Divorcees in dash to grab partners' pensions
Booming stock markets, historically high pension valuations and a raft of legislative changes have led to a 43pc rise in pension cash being split as part of divorce settlements.
The startling increase comes as the overall rates of divorce continue to fall across Britain, suggesting divorcees are increasingly targeting their former partners' pensions .
New Ministry of Justice figures show there were 11,503"pension sharing orders" in the 2016-17 tax year, compared to 8,027 in 2015-16, a 43pc increase. In 2014-15 there were 8,792.
Orders are issued by courts following a divorce or dissolution of a civil partnership – and set out what share of a pension an ex-wife or husband will receive.
Several converging factors are thought to be increasing lawyers' focus on pension assets. One reason is soaring share prices across many of the world's major stock markets.
Cash offers which transfer"final salary" type pension entitlements into other arrangements are also at record highs. Multiples of 40 are not uncommon: this means a £20,000 a year pension income is effectively turned into £800,000 cash.
A further factor is that since 2015 the"pension freedom" reforms have meant over-55s have greater control over how they use their savings. Where previously they were forced to buy an annuity, paying a monthly income, now they can make one or several cash withdrawals whenever they like.
Toby Yerburgh, a partner at Collyer Bristow, a law firm, said pension pots have been"an obvious target for years".
He said:"Their importance has kept growing. The bigger the value of these pension pots the more potential for arguments and misunderstandings."
"With the average transfer value of final salary scheme being over £210,000 there is a lot of stake, especially among higher earners."

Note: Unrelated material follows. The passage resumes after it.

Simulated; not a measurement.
{"formula": "Sr2PtScO6", "space_group": "C2/m", "property": "band gap", "method": {"name": "HSE06, without phonons or spin–orbit coupling", "program": "dft", "known_error": "In our tests HSE06 and r²SCAN disagreed on which magnets are half-metals, as on Co₂MnSi and Co₂FeSi, and we have no test of one spin's gap against measurement."}, "notes": ["HSE06 exaggerates a metal's splitting of the spins, and can make a half-metal of one that really has no such gap, or no moments.", "The calculation keeps the crystal's symmetry, so it could miss a gap that needs orbitals or charges to order, or atoms to pair.", "Spin–orbit coupling, which is left out, can open a gap in a partly filled 4d or 5d shell.", "The remaining notes are on the crystal's structure and ground state.", "Without a U, r²SCAN can turn an insulating oxide or halide with moments into a metal.", "The magnetic orders were compared without spin–orbit coupling, which is strong on Pt, and can change which is lowest.", "r²SCAN can give a metal moments that are too large, or that the real one lacks, and can choose the wrong order."], "caution": "The crystal's structure or ground state is in some doubt; see the notes after the results.", "values": {"band_gap_eV": 0.0, "gap_of_one_spin_eV": 3.68, "sizes_of_the_largest_moments_within_atomic_spheres_μB": {"Pt": 0.38, "O": 0.12}}, "structure": {"cell": {"a": 9.77, "b": 5.634, "c": 5.691, "beta": 125.46}, "sites": [["Sr", "4i", 0.2508, 0, 0.7542], ["Pt", "2a", 0, 0, 0], ["Sc", "2d", 0, 0.5, 0.5], ["O", "4i", 0.2439, 0, 0.2995], ["O", "8j", 0.0294, 0.2448, 0.7857]], "relaxed_in": "r²SCAN", "starting_structure": "a guess, made by putting other elements into another crystal's structure, and relaxing or resizing it with learned potentials"}, "ground_state": {"method": "r²SCAN", "program": "dft", "energy_above_hull_meV_per_atom": 0, "band_gap_eV": 0.0, "band_gap_with_spin_orbit_eV": 0.0, "magnetic_order": "ferromagnetic"}, "notes_on_the_results": {"notes": ["It is a half-metal in HSE06: the majority spin has a gap of 3.68 eV, with the Fermi level about 0.2 eV above the gap's lower edge.", "In r²SCAN it isn't a half-metal.", "The remaining notes are on the crystal's structure and ground state.", "Learned potentials relaxed some other structures of this formula and put them higher, and DFT didn't calculate them, so one may still be lower.", "Spin–orbit coupling takes the ground state's largest spin moment from 0.33 to 0.06 μB."]}, "run_times": {"this_property": ["HSE06 single point with band energies (10 atoms, 5×5×5 k-mesh, bands at 11 k-points, spin-polarised): 7.5 min on 16 vCPUs (AMD EPYC).", "PBEsol+U single point, 6 runs (10 atoms, 3×3×3 k-mesh, spin-polarised): 5 to 8 s each on 4 vCPUs (AMD EPYC), summing to 41 s.", "PBEsol+U search for the lowest filling of the orbitals (10 atoms, 3×3×3 k-mesh, spin-polarised, light settings): 7 s on 4 vCPUs (AMD EPYC).", "HSE06 single point with band energies, with its SCF unconverged, 2 runs (10 atoms, 5×5×5 k-mesh, bands at 11 k-points, spin-polarised): 62 s to 1.7 min each on 16 vCPUs (AMD EPYC).", "Together these used 2.8 vCPU-hours."]}}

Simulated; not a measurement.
{"formula": "CaP", "space_group": "P-62m", "property": "point defect", "of": {"defect": "P vacancy", "site": ["P", "4h", "1/3", "2/3", 0.2007]}, "method": {"name": "HSE06 supercell at one k-point, with the atoms held where r²SCAN left them after a search in PBEsol, and corrected for its size", "program": "VASP 6.6.1, with our DFT code for the band gap and the permittivities, and pydefect 0.10.1 for the correction"}, "caution": "Some of these results are doubtful; see the notes after them.", "structure": {"cell": {"a": 7.638, "c": 5.724}, "sites": [["Ca", "3f", 0.3083, 0, 0], ["Ca", "3g", 0.6428, 0, 0.5], ["P", "2e", 0, 0, 0.3042], ["P", "4h", "1/3", "2/3", 0.2007]], "relaxed_in": "r²SCAN", "starting_structure": "a calculated one from the Materials Project"}, "values": {"host_band_gap_eV": 1.0, "stable_charges": [1, 0], "further_charges_may_be_stable": true, "transition_levels": [{"charges": "+1/0", "above_valence_band_eV": null, "below_conduction_band_eV": null}]}, "ground_state": {"method": "r²SCAN", "program": "our DFT code", "energy_above_hull_meV_per_atom": 0, "magnetic_order": "none"}, "notes_on_the_results": {"notes": ["Charges from +3 to −1 were calculated, in a supercell of 48 atoms whose images lie 9.5 Å apart. There, at one mean-value k-point, away from Γ, VASP relaxed eight defect structures with PBEsol, and then, with r²SCAN, the best at each charge that the defect held. A relaxation stops, often at its first step in the second functional, once it is predicted to gain under 4 meV more in the first or 8 meV in the second, and that gain is counted. One that runs out of steps may have up to 50 meV left. The size correction (after Kumagai and Oba) uses a static permittivity of 10.0 to 15.3 by axis. Of two sites it is on the one that is lowest at a charge of +1, by 0.09 eV in PBEsol. Its other charges were started only there, and on another site its levels may differ.", "VASP then ran HSE06 on two of the defect's structures and on the perfect cell, with the atoms held. Those are the states that were stable in r²SCAN or might become so, and the hybrid hasn't tested any other charge. The valence-band top is the perfect cell's highest level, moved by r²SCAN's step from its k-point to the true top, and the gap of 1.0 eV is HSE06's by our DFT code.", "As the Fermi level rises through the gap, the defect's charge seems to go from +1 to 0. (+1/0) isn't settled: at a charge of 0, the search for a trapped electron found only one that has at most a quarter of its orbital on any one atom, and whose depth this method can't give. Such a carrier can still be a small polaron that one atom shares with its neighbours. By r²SCAN or r²SCAN+rVV10, with the self-interaction taken out, most that we examined had over two thirds of their orbital on seven atoms. It isn't known whether the defect can turn negative.", "Counting from the valence-band top, the study from r²SCAN's energies, in the same gap, has (+1/0) not settled.", "At a charge of +1, its nearest P (at first 2.30 Å away) moves by under 0.05 Å on average.", "These further numbers aren't settled. By HSE06's own states, at +1 and 0, (+1/0) lies 0.06 eV inside the conduction band. The energy of an electron in a wide orbital depends on the cell. At its one k-point, the perfect crystal's lowest empty level lies 0.41 eV above the conduction-band bottom, and the electron gains up to 0.11 eV by exchange with itself.", "The study in r²SCAN has these doubts, which the hybrid hasn't tested. A separate search, for the crystal's doping limits, found this defect lower, with a formation energy at the valence-band top of 1.98 eV at a charge of −1, 2.74 eV at −2 and 3.25 eV at −3, though perhaps on another site. So a stable charge or a level may be missing or wrong here.", "The remaining notes are on the crystal's structure and ground state.", "At its size, the gap in r²SCAN is typically 20 to 40% too narrow, by our tests, and can be under half the real one."], "on_the_method": {"known_error": "This sort of defect wasn't checked systematically, but donors' levels deeper than 0.1 eV were 0.3 eV from measured ones on average, and anion vacancies' 0.5 eV."}}, "run_times": {"this_property": ["Our DFT code, r²SCAN single point (12 atoms, 36 k-points): 12 s on 4 vCPUs (Intel Xeon).", "Our DFT code, HSE06 single point with band energies (12 atoms, 80 k-points, bands at 2 k-points): 78 s on 16 vCPUs (Intel Xeon).", "Our DFT code, r²SCAN single point with band energies (12 atoms, 80 k-points, bands at 4 k-points): 11 s on 4 vCPUs (Intel Xeon).", "Our DFT code, r²SCAN DFPT Γ-point phonons, permittivity and Born charges with their ground state (12 atoms, 96 k-points, 288-point k-mesh for the density and further k-points of its own for the field's response): 81 s on 16 vCPUs (AMD EPYC).", "pydefect, finite-size charge corrections, 19 runs: 2 to 6 s each on 4 vCPUs (AMD EPYC), summing to 67 s.", "Its runs, timed or not, include those on the perfect crystal, and the semilocal search for the defect's structures."]}}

Establishing a sharing order can cost thousands of pounds, depending on the complexity of the plan being split. With smaller value pensions, the need for an order can be avoided by one person taking the pension and the other taking a different asset, such as a property.
But, warned Ian Browne, of pension firm Old Mutual Wealth, higher pension values make this more difficult and sharing orders are often unavoidable.

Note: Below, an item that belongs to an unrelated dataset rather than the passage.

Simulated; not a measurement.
{"material": "amorphous SiO₂/largely crystalline HfO₂ with an oxide layer of 50% Ga and 50% Li", "family": "dipole layers between amorphous silica and largely crystalline hafnia", "design": {"dopant": "Li", "codopant": "Ga", "share": 50}, "added_cations_1e14_per_cm2": {"Ga": 3.63, "Li": 3.63}, "method": "Learned potentials made this structure. NEP89 quenched the two films, and PET-MAD relaxed them, and then, with every mass set to 25 u, melted the middle of the stack at 5000 K, held it at 3200 K for 4.5 ps, cooled it to 1400 K in 9 ps and then to 100 K, and relaxed it. r²SCAN at 500 eV (PAW, Γ point, dipole correction) then relaxed it for up to 12 steps, towards 0.12 eV/Å. Atoms tagged 0 stayed where the potentials put them, and those tagged 2 moved as one body. The undoped stacks' and crystalline oxides' values were calculated beforehand in the DFT code, with the same PAW files. A threshold shift is the vacuum step of a blank, which is the same stack with a layer of HfO₂, less this stack's.", "check_against_measurements": "This method missed its check: for six elements, differences between mean shifts were 0.32 V off, where 0.25 was allowed and predicting no change gives 0.44. That supports a large change's direction, and not its size. The other quantities are unchecked. No measured shift was compared for Ga. No measured shift was compared for Li.", "limits": "There is no silicon channel, gate metal or fixed charge, and the layer was put at the interface by hand. The potentials have no explicit long-range electrostatics. PET-MAD's energies favour large dipoles more than r²SCAN's do, so it probably exaggerates differences between layers. The slab's free faces can set its gap. The melt's height is fixed by an assumed volume for each oxide, which the added thickness mostly repeats.", "note": "This is one small glass. Its step scatters from glass to glass by 0.6 to 1.2 V, depending on the layer, so only the mean of many is a prediction. A state's shares are as the DFT code divides it among the atoms, and another division would give other shares.", "zero_of_the_shifts": "The blank only adds HfO₂ to HfO₂, which should shift nothing, yet its vacuum step lies 0.26 ± 0.05 V from that of the stack with no layer, for an unknown cause. So the zero of these shifts is unsure by about that much, and those from the blank were mostly more negative than the measured ones.", "threshold_shift_of_all_cells_V": {"mean": -0.603, "standard_error": 0.082, "cells": 127, "mean_from_the_stack_with_no_layer": -0.336}, "r2SCAN": {"vacuum_step_hafnia_less_silica_eV": -1.119, "slab_gap_eV": 4.34, "highest_filled_state_shares": {"O": 0.96, "Si": 0.0, "Hf": 0.04, "Li": 0.0, "Ga": 0.0}, "lowest_empty_state_shares": {"O": 0.41, "Si": 0.0, "Hf": 0.58, "Li": 0.0, "Ga": 0.01}, "threshold_shift_V": -0.171, "largest_force_left_eV_per_angstrom": 0.089, "dopants": {"Ga": {"effective_coordination_number": 4.35, "oxygen_bond_angstrom": 1.882, "share_of_its_oxygens_on_Si": 0.4, "share_of_its_oxygens_on_Hf": 0.6}, "Li": {"effective_coordination_number": 2.66, "oxygen_bond_angstrom": 1.93, "share_of_its_oxygens_on_Si": 0.27, "share_of_its_oxygens_on_Hf": 0.64}}, "Si_O_Si_bridges": 45, "oxygens_on_one_Si": 6, "O_O_bonds": 0}, "structure_from_the_learned_potentials": {"cell_angstrom": [10.5, 10.5, 28.0], "elements": "O Si O Si O O O Si Si Si Si O O O O O O O Si O O O O O O O O Si Si O O O Si Si Si Si O O O O O Si O Si Si O O Si O O O Si Si Si O O Si O O O O O O O O O O Si Si O O Si O O O Hf Hf O O O O Hf Hf O O Hf O O O Hf Hf O Hf O O O O O O Hf Hf Hf O Hf Hf O O O O O O O O O Hf Hf Hf O O O O Hf Hf O O O Hf O O Hf O Hf Hf O Hf O O O O Hf O O O O Li Li O O Ga Li Li O O O O O O Ga Ga Ga", "tags": "0001110010001000011100110010001011000011000011100001111111001111101111101221112211222212211111211122221112111111111222212222221111212121221222221111111111111111", "positions_angstrom": [[5.39, 8.342, 5.72], [2.246, 3.444, 5.803], [2.34, 6.485, 7.787], [2.705, 9.226, 11.118], [10.272, 5.081, 11.395], [6.458, 9.634, 12.449], [1.194, 2.421, 5.086], [0.856, 8.887, 6.302], [7.295, 4.069, 9.843], [4.861, 2.137, 6.418], [2.404, 6.354, 6.158], [0.125, 1.775, 7.411], [9.837, 9.326, 10.068], [1.341, 10.381, 5.864], [5.27, 7.155, 8.035], [6.27, 3.005, 6.43], [5.158, 4.375, 8.278], [3.779, 2.769, 10.33], [2.72, 1.573, 10.687], [5.985, 7.073, 12.519], [3.773, 2.955, 5.511], [7.704, 4.504, 8.314], [9.858, 7.787, 12.175], [4.336, 5.252, 11.787], [3.962, 6.274, 5.79], [1.108, 8.76, 7.899], [2.45, 8.059, 10.022], [6.443, 4.4, 7.283], [5.823, 9.786, 6.333], [7.312, 9.922, 5.744], [7.584, 0.124, 10.305], [1.628, 7.661, 5.563], [5.899, 5.531, 11.968], [7.766, 3.181, 12.44], [0.986, 2.712, 8.391], [5.941, 8.342, 8.891], [6.418, 5.698, 6.29], [5.719, 9.681, 7.962], [3.2, 0.049, 10.322], [4.988, 8.105, 16.89], [4.353, 1.982, 7.969], [0.433, 1.247, 5.907], [5.031, 0.62, 5.86], [8.786, 10.09, 6.297], [10.158, 9.27, 11.666], [5.306, 8.414, 10.34], [3.843, 8.89, 12.279], [1.553, 7.498, 8.801], [9.752, 8.802, 6.034], [9.444, 0.815, 5.445], [1.853, 4.984, 5.468], [2.721, 5.397, 11.848], [0.589, 5.126, 10.013], [5.405, 8.505, 11.954], [1.269, 9.555, 11.902], [0.85, 2.927, 14.326], [7.577, 0.204, 11.935], [6.259, 2.813, 9.81], [0.121, 3.906, 9.038], [8.699, 10.322, 7.912], [7.574, 8.254, 9.116], [6.719, 5.462, 10.536], [8.546, 3.601, 16.221], [0.27, 6.608, 9.344], [1.488, 1.851, 9.66], [2.088, 3.343, 7.402], [2.19, 5.187, 10.299], [8.434, 9.642, 9.325], [4.803, 3.003, 9.124], [8.33, 3.478, 10.93], [7.17, 1.665, 12.499], [5.295, 6.881, 6.433], [6.101, 5.457, 16.483], [7.762, 0.52, 22.91], [7.434, 9.27, 21.097], [6.895, 7.419, 16.911], [9.72, 2.369, 15.281], [2.964, 8.46, 18.567], [10.203, 0.525, 22.859], [4.905, 9.277, 20.901], [6.107, 3.797, 19.264], [4.519, 4.155, 16.17], [1.072, 4.02, 21.386], [2.511, 4.019, 22.912], [4.952, 7.525, 22.859], [8.908, 5.771, 22.486], [1.19, 9.903, 16.835], [7.762, 4.02, 22.914], [2.185, 2.27, 21.098], [10.157, 2.302, 18.837], [7.99, 9.754, 18.758], [2.081, 4.138, 12.626], [9.697, 9.136, 15.888], [5.866, 2.785, 16.996], [2.512, 0.52, 22.912], [9.327, 0.476, 15.302], [0.312, 5.424, 17.076], [3.29, 2.943, 17.586], [7.434, 2.272, 21.098], [3.656, 5.77, 22.487], [3.657, 9.269, 22.486], [6.322, 4.022, 21.387], [0.608, 8.579, 14.592], [9.967, 5.746, 18.799], [2.302, 1.091, 16.829], [2.184, 9.27, 21.097], [8.733, 1.054, 18.503], [1.05, 0.657, 19.255], [8.93, 3.906, 18.95], [0.995, 4.068, 19.217], [3.939, 0.468, 17.911], [8.143, 6.133, 17.982], [10.39, 5.664, 14.149], [6.538, 8.072, 19.048], [7.337, 4.215, 17.666], [1.071, 0.521, 21.386], [8.908, 2.271, 22.487], [10.203, 4.026, 22.856], [10.157, 2.278, 20.902], [9.663, 8.851, 17.984], [7.763, 7.52, 22.911], [1.072, 7.521, 21.384], [8.907, 9.27, 22.486], [2.512, 7.519, 22.91], [10.156, 9.28, 20.9], [10.155, 5.779, 20.9], [4.773, 9.183, 18.55], [2.65, 1.03, 14.973], [0.651, 2.423, 16.988], [1.097, 9.18, 18.707], [2.184, 5.769, 21.097], [5.01, 2.137, 18.692], [6.321, 7.521, 21.386], [7.348, 9.469, 16.987], [6.321, 0.52, 21.385], [6.147, 0.436, 19.237], [7.434, 5.77, 21.1], [10.203, 7.526, 22.856], [0.732, 7.3, 19.328], [3.657, 2.27, 22.488], [4.907, 2.276, 20.903], [4.952, 4.025, 22.858], [4.953, 0.522, 22.858], [4.905, 5.779, 20.902], [3.313, 7.207, 17.084], [1.896, 10.01, 13.944], [9.048, 3.206, 13.418], [2.461, 1.517, 12.254], [1.763, 4.342, 17.495], [9.076, 6.57, 11.042], [9.485, 5.789, 15.697], [2.172, 6.741, 12.541], [3.091, 5.39, 16.783], [4.02, 3.467, 14.489], [8.457, 7.567, 15.618], [9.118, 10.325, 12.379], [6.666, 4.353, 12.826], [0.224, 4.265, 13.067], [2.614, 2.567, 13.742], [0.6, 7.149, 13.446]]}, "structure_after_r2SCAN": {"cell_angstrom": [10.5, 10.5, 28.0], "elements": "O Si O Si O O O Si Si Si Si O O O O O O O Si O O O O O O O O Si Si O O O Si Si Si Si O O O O O Si O Si Si O O Si O O O Si Si Si O O Si O O O O O O O O O O Si Si O O Si O O O Hf Hf O O O O Hf Hf O O Hf O O O Hf Hf O Hf O O O O O O Hf Hf Hf O Hf Hf O O O O O O O O O Hf Hf Hf O O O O Hf Hf O O O Hf O O Hf O Hf Hf O Hf O O O O Hf O O O O Li Li O O Ga Li Li O O O O O O Ga Ga Ga", "tags": "0001110010001000011100110010001011000011000011100001111111001111101111101221112211222212211111211122221112111111111222212222221111212121221222221111111111111111", "positions_angstrom": [[5.39, 8.342, 5.72], [2.246, 3.444, 5.803], [2.34, 6.485, 7.787], [2.698, 9.23, 11.13], [10.274, 5.067, 11.418], [6.462, 9.634, 12.443], [1.194, 2.421, 5.086], [0.856, 8.887, 6.302], [7.286, 4.06, 9.842], [4.861, 2.137, 6.418], [2.404, 6.354, 6.158], [0.125, 1.775, 7.411], [9.829, 9.316, 10.08], [1.341, 10.381, 5.864], [5.27, 7.155, 8.035], [6.27, 3.005, 6.43], [5.158, 4.375, 8.278], [3.799, 2.765, 10.338], [2.726, 1.584, 10.705], [5.982, 7.072, 12.506], [3.773, 2.955, 5.511], [7.704, 4.504, 8.314], [9.846, 7.804, 12.211], [4.312, 5.254, 11.842], [3.962, 6.274, 5.79], [1.108, 8.76, 7.899], [2.44, 8.07, 10.024], [6.443, 4.4, 7.283], [5.823, 9.786, 6.333], [7.312, 9.922, 5.744], [7.582, 0.134, 10.299], [1.628, 7.661, 5.563], [5.879, 5.525, 11.97], [7.758, 3.185, 12.456], [0.986, 2.712, 8.391], [5.941, 8.342, 8.891], [6.418, 5.698, 6.29], [5.719, 9.681, 7.962], [3.196, 0.057, 10.34], [5.014, 8.05, 16.981], [4.353, 1.982, 7.969], [0.433, 1.247, 5.907], [5.031, 0.62, 5.86], [8.786, 10.09, 6.297], [10.152, 9.279, 11.679], [5.303, 8.416, 10.337], [3.844, 8.884, 12.276], [1.553, 7.498, 8.801], [9.752, 8.802, 6.034], [9.444, 0.815, 5.445], [1.853, 4.984, 5.468], [2.698, 5.391, 11.899], [0.595, 5.109, 10.037], [5.406, 8.506, 11.949], [1.262, 9.563, 11.912], [0.825, 2.897, 14.376], [7.572, 0.214, 11.927], [6.276, 2.784, 9.776], [0.121, 3.906, 9.038], [8.699, 10.322, 7.912], [7.572, 8.258, 9.116], [6.662, 5.434, 10.524], [8.525, 3.506, 16.311], [0.286, 6.596, 9.364], [1.501, 1.867, 9.668], [2.088, 3.343, 7.402], [2.19, 5.158, 10.344], [8.433, 9.644, 9.328], [4.81, 2.996, 9.123], [8.318, 3.491, 10.945], [7.153, 1.671, 12.488], [5.295, 6.881, 6.433], [6.113, 5.383, 16.59], [7.741, 0.426, 23.02], [7.412, 9.176, 21.206], [6.915, 7.333, 17.03], [9.711, 2.315, 15.346], [2.975, 8.367, 18.666], [10.181, 0.431, 22.969], [4.884, 9.182, 21.01], [6.103, 3.693, 19.372], [4.532, 4.088, 16.278], [1.05, 3.926, 21.495], [2.49, 3.924, 23.022], [4.931, 7.43, 22.968], [8.886, 5.676, 22.595], [1.208, 9.802, 16.933], [7.74, 3.926, 23.024], [2.163, 2.176, 21.207], [10.156, 2.2, 18.935], [7.99, 9.666, 18.883], [2.07, 4.138, 12.696], [9.693, 9.086, 16.003], [5.844, 2.707, 17.11], [2.491, 0.425, 23.021], [9.336, 0.424, 15.39], [0.339, 5.306, 17.184], [3.255, 2.861, 17.678], [7.413, 2.177, 21.208], [3.635, 5.675, 22.596], [3.636, 9.174, 22.595], [6.3, 3.927, 21.496], [0.576, 8.563, 14.649], [9.98, 5.648, 18.901], [2.284, 1.006, 16.89], [2.163, 9.176, 21.207], [8.711, 0.976, 18.653], [1.038, 0.568, 19.364], [8.935, 3.811, 19.04], [0.997, 3.967, 19.33], [3.922, 0.389, 17.982], [8.157, 6.043, 18.103], [10.374, 5.654, 14.189], [6.534, 7.988, 19.14], [7.339, 4.124, 17.778], [1.049, 0.426, 21.496], [8.886, 2.176, 22.597], [10.181, 3.931, 22.965], [10.135, 2.183, 21.011], [9.676, 8.795, 18.098], [7.741, 7.426, 23.021], [1.05, 7.426, 21.493], [8.886, 9.176, 22.596], [2.49, 7.424, 23.019], [10.134, 9.185, 21.009], [10.134, 5.685, 21.01], [4.77, 9.114, 18.635], [2.599, 0.981, 15.026], [0.612, 2.291, 17.06], [1.108, 9.094, 18.814], [2.163, 5.674, 21.207], [4.988, 2.047, 18.797], [6.3, 7.426, 21.495], [7.386, 9.398, 17.104], [6.3, 0.425, 21.495], [6.122, 0.35, 19.336], [7.413, 5.675, 21.209], [10.182, 7.431, 22.966], [0.719, 7.216, 19.431], [3.636, 2.175, 22.597], [4.885, 2.182, 21.013], [4.93, 3.93, 22.968], [4.931, 0.427, 22.967], [4.884, 5.684, 21.011], [3.352, 7.15, 17.173], [1.831, 9.986, 14.004], [9.02, 3.199, 13.459], [2.47, 1.534, 12.275], [1.813, 4.274, 17.642], [9.152, 6.583, 11.047], [9.514, 5.734, 15.779], [2.142, 6.746, 12.568], [3.14, 5.327, 16.945], [3.975, 3.432, 14.6], [8.493, 7.493, 15.754], [9.116, 10.35, 12.373], [6.653, 4.356, 12.833], [0.205, 4.244, 13.12], [2.589, 2.541, 13.801], [0.575, 7.145, 13.489]]}, "run_times": ["melt and quench of 2 cells with the learned potential PET-MAD, 64 runs (160 atoms): 3,092 to 6,317 s each on 4 vCPUs (AMD EPYC, Intel Xeon).", "r²SCAN relaxation, 128 runs (160 atoms): 94 to 675 s each on 16 vCPUs (AMD EPYC, Intel Xeon).", "HSE06 single point, 4 runs (160 atoms): 408 to 799 s each on 16 vCPUs (AMD EPYC, Intel Xeon)."]}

Mr Browne said in some cases a divorcee would receive hundreds of thousands of pounds into a personal pension despite having no investing experience.
"They need to understand how to invest that for the future and ensure that when they do need to take income they do so tax efficiently."
Rules on pension sharing vary across Britain. In Scotland, the value of split pensions only relate to the period during the relationship, while in England all pension assets are taken into account.
While fewer people are getting divorced in total (down 28pc between 2005 and 2015) greater numbers of over-65s are both getting married and separating.
Office for National Statistics data published last month, but relating to 2014, shows a 46pc rise in the number of people getting married over 65, from 7,468 in 2004 to 10,937 in 2014. The number of men aged at least 65 divorcing also went up – by 23pc and women by 38pc over the last decade.
This rise is notable even in the context of an ageing population and the impact of the"baby boomer" generation, the ONS said.